GTX 1650,4 gb vram, I want a decent local tts.
Posted by Remote-Ad-8129@reddit | LocalLLaMA | View on Reddit | 5 comments
At this moment I am broke, so pls dont laugh at my specs, I am making vidoes at this moments but I want a deep male voice, I did try eleven labs but ts is too costly, then I tried qwen tts but it was slow as heck, does anybody know lighter tts model ? I dont want emotions at present.
macboller@reddit
Kokoro should work on your card
https://github.com/remsky/Kokoro-FastAPI
goldenjm@reddit
Agreed- Kokoro, at 82M parameters, is a much smaller and faster model than Qwen. It has high quality output. But, it doesn't have a deep male voice.
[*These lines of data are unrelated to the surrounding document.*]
Calculated properties

hexagonal La2AgSi3 in P-6m2, No. 187
functional: DFT-PBEsol
electron-phonon resistivity at 300 K: 54 micro-ohm cm

L12 MnNi3 in Pm-3m, No. 221, +2% uniaxial deformation along [110], cell otherwise fixed
functional: DFT (LDA)
mean density of states in a window of roughly ±0.2 eV centred on EF: 1.046 states/eV per atom
average vF: 2.591 10⁵ m/s
spin polarisation near the Fermi level: -3.88 %
largest local spin magnetic moment μ_spin: 3.448 μB
experiment: unstrained MnNi3 (Pm-3m): ordered moment = 3.18 μB (for Mn, ordered alloy, average Mn moment)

First-principles data

With r²SCAN+rVV10, we obtain for Mg2In2S5 (R3m, rhombohedral) a computed E_g of 1.41 eV.
Calculations on TiIrO4 (Cmmm, orthorhombic) with r2SCAN yield a number of electrons in occupied 3d states per Ti atom of 1.9, a centre of gravity of the occupied Ti 3d states with respect to the Fermi energy of -4.62 eV, a number of electrons in occupied 5d states per Ir atom of 6.7, a centre of gravity of the occupied Ir 5d states with respect to the Fermi energy of -3.42 eV, a number of electrons in occupied 2p states per O atom of 4.9 and a centre of gravity of the occupied O 2p states with respect to the Fermi energy of -4.71 eV.
Calculations on CoW3(PO4)6 (R3, rhombohedral) with r²SCAN+U yield a number of electrons in occupied 2p states per O atom of 5.0 and an oxygen 2p band centre (filled states only, valence band top at zero) of -4.78 eV.
With r2SCAN, we obtain for Sc2ZnIn (Fm-3m, cubic) a mean Sc Bader volume of 12.9 Å3, a mean Zn Bader volume of 24.3 Å3 and a mean In Bader volume of 31.8 Å3.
- WMoS4, sheet: DFT (PBE) enthalpy of formation -0.86 eV/atom
- CuCrHfSe4 (No. 10), uniaxial strain ε = -1% along [001]: DFT (PBEsol) cell volume per atom 19.4 Å3/atom
- Lu2AlGaO6 (No. 8): DFT (PBEsol) (remark: doubtful) mh* (harmonic average over directions) 1.134 m_0
- IrSi (No. 221), in the CoSi lattice: SCAN average DOS within approximately ±0.2 eV of the Fermi level 0.833 states/eV per atom
- WTaS3Se (P3m1): MACE-MPA-0 (machine-learned potential) (remark: doubtful: it includes the strain energy of another functional's geometry) enthalpy of formation -0.83 eV/atom
- Lu3C2I (No. 164): PET-OMAD-S (machine-learned potential) elastic stiffness c44 52.49 GPa, Poisson's ratio from the Hill-averaged bulk and shear moduli 0.198, aggregate compressional wave velocity VP 4.119 km/s, polycrystalline shear wave velocity 2.528 km/s, Debye temperature ΘD from the average sound velocity 315.1 K
- Zn7S4Se3 (No. 160): Stillinger-Weber (force field) cell volume per atom 21.1 Å3/atom
- PdCuSn8 (No. 21): revPBE enthalpy of formation -0.05 eV/atom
Calculations on Ru1 Se1 Te1 (Fdd2) with r²SCAN yield a mh* along a of 0.38 m₀, an effective mass of holes in the c direction of 0.82 m₀ and a mh* (∥ b) of 1.0 m₀. With r²SCAN, we obtain for Mg1 Pd1 Pt4 Sb1 (P4/mmm) an elastic constant C11 of 246 GPa, an elastic constant C12 of 150 GPa, an elastic constant C13 of 147 GPa, an elastic constant C33 of 240 GPa, an elastic constant C44 of 79.1 GPa and an elastic constant C66 of 105 GPa. Calculations on Ag1 Y6 Zn3 (P21/m) with r²SCAN yield an yttrium 4d density of states at the Fermi energy per eV per yttrium atom of 1.00, a silver 4d density of states at the Fermi energy per eV per silver atom of 0.043 and a zinc 3d density of states at the Fermi energy per eV per zinc atom of 0.016. With r²SCAN, we obtain for La2 Mg1 Pd3 Sn4 (P-4m2) a NN Pd–Sn separation of 2.63 Å, a NN Mg–Sn separation of 2.79 Å and a NN La–Sn separation of 3.44 Å. With r²SCAN+rVV10, we obtain for Rb3 S8 Ti1 U3 (R-3m) a NN Ti–S separation of 2.61 Å, a NN U–S separation of 2.75 Å and a NN Rb–S separation of 3.28 Å. Calculations on Mo1 Rh2 Zr3 (P-3m1) with r²SCAN yield a mean atoms-in-molecules (AIM) charge on Zr of 1.43 e, a mean atoms-in-molecules (AIM) charge on Mo of -1.04 e and a mean atoms-in-molecules (AIM) charge on Rh of -1.63 e. Calculations on rock-salt GdSb with r²SCAN+rVV10 yield an average volume per atom of 30 Å³/atom. When it is measured, the volume is 30.04 Å³/atom (diffraction). Calculations on O8 Rb1 Ru1 S2 (C2/m) with r²SCAN yield an E(VB) − E(VB−1) in the spin channel of the valence-band maximum of 0.30 eV. With r²SCAN, we obtain for Hf2GaSb3 (P-4m2) a real part ε1 of the complex permittivity for 633 nm light of 9.9 and an imaginary part of the dielectric function at 633 nm of 15. With r²SCAN, we obtain for Ga3 Hf1 Ir2 Ni1 Zr2 (Amm2) a compression modulus of 171 GPa. With r²SCAN, we obtain for Ga2 Ir1 Ru1 (P4/mmm) a C_abs/V of a small sphere in water (400–700 nm) of 15 μm²/μm³ and a C_abs/V of a small sphere in water (700–1350 nm) of 10 μm²/μm³. With r²SCAN, we obtain for Cu1 N1 Ti2 (Cmcm) a mean atoms-in-molecules (AIM) charge on Ti of 1.44 e, a mean atoms-in-molecules (AIM) charge on Cu of -0.97 e and a mean atoms-in-molecules (AIM) charge on N of -1.92 e. With r²SCAN, we obtain for Al1 Cu2 (Cmcm) an unscreened free-electron (Drude) plasma energy of 7.85 eV, a minimum Drude plasma frequency over polarization directions of 7.61 eV, a lowest plasmon energy of 15.60 eV, a −Re(ε)/Im(ε) at a wavelength of 633 nm of 0.14, a total solar absorptance of an opaque surface of 30 % and a T_vis of a 10 nm film of 29 %. Calculations on Pd2 Rb2 S4 U1 (C2/m) with r²SCAN yield a NN Pd–S separation of 2.39 Å, a NN U–S separation of 2.64 Å and a NN Rb–S separation of 3.36 Å. Calculations on Hf1 Rb3 S8 Y3 (R-3m) with r²SCAN+rVV10 yield a ΔE(VB1–VB2) of 0.00 eV. With r²SCAN, we obtain for Bi1 Li1 Mg1 O4 (Imma) an effective mass of electrons of 0.41 m₀.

You could try pitch shifting to get one though.
macboller@reddit
https://huggingface.co/hexgrad/Kokoro-82M/blob/main/VOICES.md
"am_michael" is pretty deep
Remote-Ad-8129@reddit (OP)
bro is there any way to add voices to the kokoro? thought I got one but it is not suitable for me? by the way thanks u so so so so so much, like I cant express my relief
macboller@reddit
Yeah you can pick loads.
https://huggingface.co/hexgrad/Kokoro-82M/blob/main/VOICES.md
You can make your own too, and mix voices.